The year 2020 marks 100 years since the passage of the 19th Amendment, which extended women’s suffrage across the country. My thesis, “‘Organize, Agitate, Educate’: Making Political Meaning of the American Women’s Suffrage Centennial,” explores the politicization of this anniversary.

Curators, historians, government officials, and activists have dedicated a ton of time and resources to planning a wave of celebrations, exhibits, research efforts, and public programs to commemorate and educate the public about the 19th Amendment’s significance. At the same time, 21st-century politics (both liberal and conservative) are riddled with references to the suffrage movement: to name only a few examples, women put “I Voted” stickers on Susan B. Anthony’s grave after voting for Hillary Clinton in 2016, women politians from Shirley Chisolm in 1968 to Democratic congresswomen inducted in 2018 have all worn white, the color of the suffrage movement, at key political moments, Women for Trump hosted a suffrage centennial event with Kellyanne Conway last year, and arguably the most prominent anti-abortion group in the country, the Susan B. Anthony List, claims the name of one of the founders of the suffrage movement.Yet even as suffrage history has become a political touchstone, there is also a growing recognition of the ways in which American suffragists actively worked to perpetuate racism, classism, and other forms of discrimination.

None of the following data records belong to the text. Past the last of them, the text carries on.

{"formula": "orthorhombic GeO(SO4)", "sg": "Pnma", "xc": "ML-r2SCAN+U", "frequency of the uppermost LO branch as q → 0 [cm⁻¹]": 1320}
{"formula": "monoclinic La3IrPt2", "sg": "C2/m", "xc": "ML-r²SCAN", "reflectance at the local minimum of the reflection spectrum [%]": 35.9}
{"formula": "BaGa3Al2", "sg": "Cmcm", "xc": "ML-r²SCAN", "reflectance at a wavelength of 633 nm [%]": 65.4}
{"formula": "orthorhombic La2SrO4", "sg": "Cmce", "xc": "ML-PBEsol+U", "vibrational part of the static dielectric constant": 23.4}
{"formula": "Tl4Sn2Te7", "sg": "C2/c", "xc": "ML-r2SCAN+rVV10", "volume per atom [Å³ per atom]": 35.6}
{"formula": "Mg5SeO4", "sg": "Pnn2", "xc": "ML-r²SCAN", "(e31,f²/ε)_max [GPa]": 11.86}
{"formula": "triclinic Zr3O4NF", "sg": "P-1", "case": "F vacancy (VF), at the chemical potential limit most favorable to the defect", "xc": "ML-r2SCAN with HSE06 band edges", "remark": "further charges may be stable", "energy of formation for net charge -1 with the electron chemical potential at the VBM [eV]": 4.75}
{"formula": "LiI", "sg": "P63/mmc", "xc": "ML-r2SCAN+rVV10", "AU": 0.250}
{"formula": "(010) monoclinic BeZnSi2As4 surface", "sg": "Pc", "case": "from the bulk band edges", "xc": "ML-HSE06", "electron affinity [eV]": 3.64}
{"formula": "rhombohedral SrZr4(TaO4)6", "sg": "R-3", "case": "F on the O site (FO), at the chemical potential limit most favorable to the defect", "xc": "ML-r2SCAN with HSE06 band edges", "remark": "further charges may be stable", "energy of formation for net charge 0 with the electron chemical potential at the VBM [eV]": 0.96}
{"formula": "Pa4SiP", "sg": "R-3m", "xc": "ML-r²SCAN", "elastic constant C12 [GPa]": 84}
{"formula": "orthorhombic CsPuOF2", "sg": "Cmcm", "xc": "ML-r²SCAN", "SOC-corrected formation energy [eV per atom]": -3.32}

Given all these intricacies and contradictions, I was eager to explore the political power of the suffrage centennial in our current moment. I analyzed a wide array of centennial-related primary sources — government rhetoric, legislation, original interviews, museum exhibits, and photographs and ephemera from activist demonstrations– and put that analysis in conversation with feminist theory, social movement history, historical memory, and museum-studies scholarship. My thesis research took me from interviewing government officials at the Women’s Suffrage Centennial Commission in Washington, D.C. to visiting suffrage centennial museum exhibits at the New York and Massachusetts Historical Societies to delving into suffragists’ papers at the Schlesinger Library.

My thesis argues that references to suffrage history are inherently political, and that we so often evoke the suffrage movement because we’re heartened by the fact that a movement as messy, divided, and often inadequate as our own social movements today was able to create real change back in 1920. I believe the suffrage centennial moment has the power to shape how the American public views the relationship between gender, power, and citizenship in 2020 and beyond. We can glean inspiration from the ways the suffrage movement transformed the relationship between gender and citizenship, but it’s dangerous to romanticize and mythologize a social movement that was deeply flawed and exclusionary. I really valued getting to write a historical thesis that felt forward-looking — I would encourage Hist+Lit juniors brainstorming thesis topics right now to remember that history is happening as we speak, and some of the most exciting and original “historical” topics are very current!